Ethological Explanation Flashcards
Outline the ethological explanation
- Stresses the adaptative value of animal behaviour
- The study of the behaviour patterns of animals but animal studies can be generalised to humans as we’re all subject to the same forces of natural selection
Describe Lorenz’s key idea in the ethological explanation
He argues aggression is ‘fighting instinct in beast and man which is directed against members of the same species’
What does Lorenz’s key idea imply in the ethological explanation?
- This means that aggression is in instinct and as it occurs in all members of a species without learning, aggression is innate.
- Aggression serves to distribute resources like food, mates and territory
Describe ritualistic aggression
- Ethologists have shown not all aggression involves fighting but may be ritualised in the form of threat displays, making physical aggression less likely.
- It would not be an adaptive advantage if we always fought our species to death as there would be none left.
What are appeasement displays?
During conflict, to prevent it escalating, the weaker individual may show appeasement displays. e.g. wolves show their neck to surrender
What is the instinctive inhibition?
Animals have an instinct to inhibit aggression to prevent the killing of their species (resulting in appeasement displays)
Link the instinctive inhibition to humans
- Lorenz argues humans don’t have power natural weapons so they didn’t need to develop strong instinctive inhibitions against killing each other.
- However science and technology have developed weapons of destructive power without the instinctive inhibitions against them
What is an innate releasing mechanism? (IRM)
An inbuilt physiological structure (network of neurons in the brain)
What are fixed action patterns? (FAPs)
An environmental stimulus triggers the IRM which then releases a specific sequences of behaviours, knowns as FAPs
What are the 5 main features of FAPs?
Lea argues
- Stereotyped (relatively unchanging sequences of behaviours)
- universal (found in every individual)
- independent of individual experience (innate)
- ballistic (once the behaviour is triggered, it can’t be stopped)
- specific triggers (behaviour only occurs in response to a specific sign stimulus)

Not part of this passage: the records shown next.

{"formula": "(11-20)-oriented Tl3AsS3 surface", "sg": "R3m, rhombohedral", "xc": "r²SCAN+rVV10", "E_surf [J/m2]": 0.39}
{"formula": "YZr5N4", "sg": "C2/m", "case": "(201) surface", "xc": "DFT-r2SCAN", "E_surf [J/m2]": 2.03}
{"formula": "(10-10)-oriented GeO surface", "sg": "R3, rhombohedral", "xc": "DFT-r2SCAN", "E_surf [J/m2]": 0.42}
{"formula": "V12Al3C8", "sg": "P63/mcm", "case": "(0001) surface", "xc": "DFT-r2SCAN", "E_surf [J/m2]": 2.49}
{"formula": "(211)-oriented YTcRu surface", "sg": "Imma, orthorhombic", "xc": "DFT-r2SCAN", "E_surf [J/m2]": 2.00}
{"formula": "(021)-oriented AlNbO3 surface", "sg": "Pca2_1, orthorhombic", "xc": "DFT-r2SCAN", "remark": "may be polar", "E_surf [J/m2]": 1.68}
{"formula": "(10-11)-oriented La7Ti8O24 surface", "sg": "R32, rhombohedral", "xc": "DFT-r2SCAN", "E_surf [J/m2]": 1.16}
{"formula": "(001)-oriented Ta10Ga5GeC2 surface", "sg": "Pmma, orthorhombic", "xc": "DFT-r2SCAN", "E_surf [J/m2]": 2.40}
{"formula": "(011)-oriented Ca3Ag4I10 surface", "sg": "P-1, triclinic", "xc": "DFT-r2SCAN", "E_surf [J/m2]": 0.13}
{"formula": "(201)-oriented NdBiBr surface", "sg": "P4/nmm, tetragonal", "xc": "r²SCAN+rVV10", "remark": "perhaps lowered by a distortion", "E_surf [J/m2]": 0.44}
{"formula": "(001)-oriented Sc2Zr surface", "sg": "Cmcm, orthorhombic", "xc": "DFT-r2SCAN", "E_surf [J/m2]": 1.37}
{"formula": "Ta2Nb6O", "sg": "I4/mmm", "case": "(112) surface", "xc": "DFT-r2SCAN", "E_surf [J/m2]": 2.48}
{"formula": "(10-10)-oriented LuYCo4 surface", "sg": "P-3m1, trigonal", "xc": "DFT-r2SCAN", "E_surf [J/m2]": 1.44}
{"formula": "(110)-oriented Be3WN4 surface", "sg": "Pmn2_1, orthorhombic", "xc": "DFT-r2SCAN", "E_surf [J/m2]": 1.07}
{"formula": "FeCoPt", "sg": "I4mm", "case": "(101) surface", "xc": "DFT-r2SCAN", "E_surf [J/m2]": 2.19}
{"formula": "LuGa3", "sg": "P63/mmc", "case": "(0001) surface", "xc": "DFT-r2SCAN", "E_surf [J/m2]": 1.14}
{"formula": "(171)-oriented PtVB5P6O26 surface", "sg": "P2, monoclinic", "xc": "DFT-r2SCAN", "remark": "may be polar", "E_surf [J/m2]": 1.01}
{"formula": "(10-11)-oriented TaNb6Al surface", "sg": "R-3m, rhombohedral", "xc": "DFT-r2SCAN", "E_surf [J/m2]": 2.27}
{"formula": "(100)-oriented Mg2Ge5N8 surface", "sg": "P2_1/m, monoclinic", "xc": "DFT-r2SCAN", "E_surf [J/m2]": 1.40}
{"formula": "(10-11)-oriented ordered Hf0.5Ti0.5N surface", "sg": "P6_3/mmc, hexagonal", "xc": "DFT-r2SCAN", "E_surf [J/m2]": 2.17}
{"formula": "MnAg3", "sg": "Pm-3m", "case": "(221) surface", "xc": "DFT-r2SCAN", "E_surf [J/m2]": 1.11}
{"formula": "Zr2OsPtSb2", "sg": "I-42d", "case": "(103) surface", "xc": "DFT-r2SCAN", "E_surf [J/m2]": 1.82}
{"formula": "(10-11)-oriented CaTe surface", "sg": "P6_3/mmc, hexagonal", "xc": "DFT-r2SCAN", "remark": "may be polar", "E_surf [J/m2]": 0.61}
{"formula": "(21-31)-oriented Ca2Pd3Zn surface", "sg": "R-3m, rhombohedral", "xc": "DFT-r2SCAN", "E_surf [J/m2]": 1.12}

Describe the hydraulic model
- Each FAP has a reservoir of ‘action- specific’ energy (ASE) that builds up over time. If the ASE is full, and the animal sees a sign stimulus, the IRM releases the FAP
- If the ASE is empty, the FAPs can’t be performed again until the ASE has built back up
Describe the procedure of Tinbergen’s research
- He presented a series of wooden models to sticklebacks
- Some models were accurate in shape to a stickleback but didn’t have a red underbelly. Others weren’t accurate in shape but did have a red underbelly
- Tinbergen observed to see whether each wooden model would trigger the IRM and then the FAP
Describe the findings of Tinbergen’s research
- Regardless of the shape, if the model has a red underbelly, the male stickleback would display aggression
- If there was no red underbelly, there was no aggression, even if the shape was accurate
- So, the red underbelly was the sign stimulus that triggers the IRM in sticklebacks
- The aggressive FAPs were unchanging across encounters and, once triggered, always ran its course
Give evaluation of the ethological explanation (support from the anthropological evidence)
- e.g. Chagnon found that, among the Yanomamo people of South America, chest pounding and club fighting contests can settle a conflict.
- This shows that, rituals have the effect of reducing actual aggression and preventing injury or death.
- This provides support for the applicability ritualistic aggression to understanding human aggression
Give evaluation for the ethological explanation (criticism of the applicability of the ethological explanation to humans)
- As our environment changes so rapidly, aggression may no longer be adaptive. The flexibility of human behaviour has proven more effective than the production of fixed patterns of behaviour, as proposed by the ethological explanation.
- This suggests that, although non-human species may respond aggressively to specific sign stimulus, human behaviour is more varied and less predictable than the ethological explanation suggests.